Balfour Beatty has hit its long-standing target to reach a 3% margin on its underlying profit from UK operations a year earlier than expected.

Two Balfour Beatty workers, one male, one female, wearing yellow hi-vis and white Balfour Beatty-branded hard hats. Image: Balfour Beatty

The news came as the contractor unveiled a “largely positive” set of half-year results for the year to 27 June.

Total revenue for the period increased to just under £5.2 billion (US$7 billion), while total pre-tax profit rose to £132 million ($178.8 million), up from £112 million ($151.7 million) in the same period a year before. Underlying pre-tax profit was flat at £95 million ($128.7 million).

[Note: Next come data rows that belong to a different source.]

Lattice constant a: calculated and measured

B2 ZnGd. Calculations give 3.537 Å with GGA-PBEsol, 3.492 Å with LDA and 3.607 Å with GGA-PBE. Measurements give 3.6 Å (CsCl type, powder, 302 K, X-ray diffraction), 3.602 Å (CsCl type) and 3.618 Å (diffraction).

BaVO3 (Pm-3m). Calculations give 3.915 Å with GGA-PBEsol, 3.967 Å with GGA-PBE and 3.938 Å with r²SCAN. Measurements give 3.943 Å (295 K, Rietveld analysis of diffraction data).

Sc2Ir5CoB2 (P4/mbm). Calculations give 9.394 Å with GGA-PBE. Experiment gives 9.303 Å (Ti3Co5B2 type, 298 K).

KLaTiO4 (P4/nmm). Calculations give 3.819 Å with GGA-PBEsol and 3.839 Å with r²SCAN. In the lab it is 3.841 Å (298 K, diffraction) and 3.842 Å (298 K, X-ray powder diffraction).

IrMn (P4/mmm). Calculations give 2.66 Å with GGA-PBEsol and 2.596 Å with LDA. Measurements give 2.726 Å (diffraction).

YCuSb2 (P4/nmm). Calculations give 4.268 Å with r²SCAN. Measurements give 4.258 Å (polycrystal, X-ray powder diffraction refinement).

GdPt3 (Pm-3m). Calculations give 4.08 Å with GGA-PBEsol. Measurements give 4.091 Å (diffraction).

BaAu2 (P6/mmm). Calculations give 4.87 Å with GGA-PBE, 4.845 Å with r²SCAN and 4.777 Å with GGA-PBEsol. In the lab it is 4.804 Å.

C40 TaGe2. Calculations give 4.942 Å with GGA-PBEsol and 4.971 Å with r²SCAN. Measurements give 4.948 Å (CrSi2 type).

Rb3YF6 (I4/mmm). Calculations give 7.006 Å with GGA-PBEsol. Experiment gives 6.55 Å (tetragonal).

HfPt8 (I4/mmm). Calculations give 8.431 Å with r²SCAN. In the lab it is 8.4 Å (polycrystal, X-ray diffraction at room temperature).

YbNi4Cd (F-43m). Calculations give 6.892 Å with GGA-PBEsol and 6.93 Å with r²SCAN. Experiment gives 6.983 Å and 6.975 Å (single crystal, 295 K, powder XRD with Si standard).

The company’s order book also rose to £19.5 billion ($26.4 billion), up from £16.6 billion ($22.5 billion) at the end of the half-year 2024.

Balfour Beatty’s UK construction arm generated nearly £1.6 billion (US$2.2 billion) in revenue, representing an increase on just under £1.5 billion (US$2 billion) in the same period a year before. An underlying profit of £56 million ($75.9 million) for HY 2025 resulted in a profit margin of 3.6%, helping the company to reach its 3% target a year early.

Gammon, the company’s 50/50 joint venture based in Hong Kong, saw revenue decline to £547 million ($740.9 million), down from £714 million ($967.1 million) the year before.

US construction saw its revenue increase strongly to £2.1 billion ($2.8 billion), up from £1.7 billion ($2.3 billion). But it made an £11 million ($14.9 million) underlying loss, down from an £18 million ($24.4 million) profit in the half-year of 2024. The company’s chief executive Leo Quinn said that the decline in US profit was due to cost overruns on a highways project in Texas “for which recoveries are being pursued”.

Nonetheless, Quinn said the company’s outlook across its fourth strategic growth market – UK energy transition and security, UK transport, UK defence, and US buildings – has continued to strengthen.

In addition to the 6% growth in its order book, the company pointed to a ten-year, £20 billion ($27.1 billion) pipeline of additional work, including power transmission schemes and the Sizewell C nuclear power plant project in the UK, which has now been given the go-ahead by the government, and for which Balfour Beatty is undertaking one third of the civils work.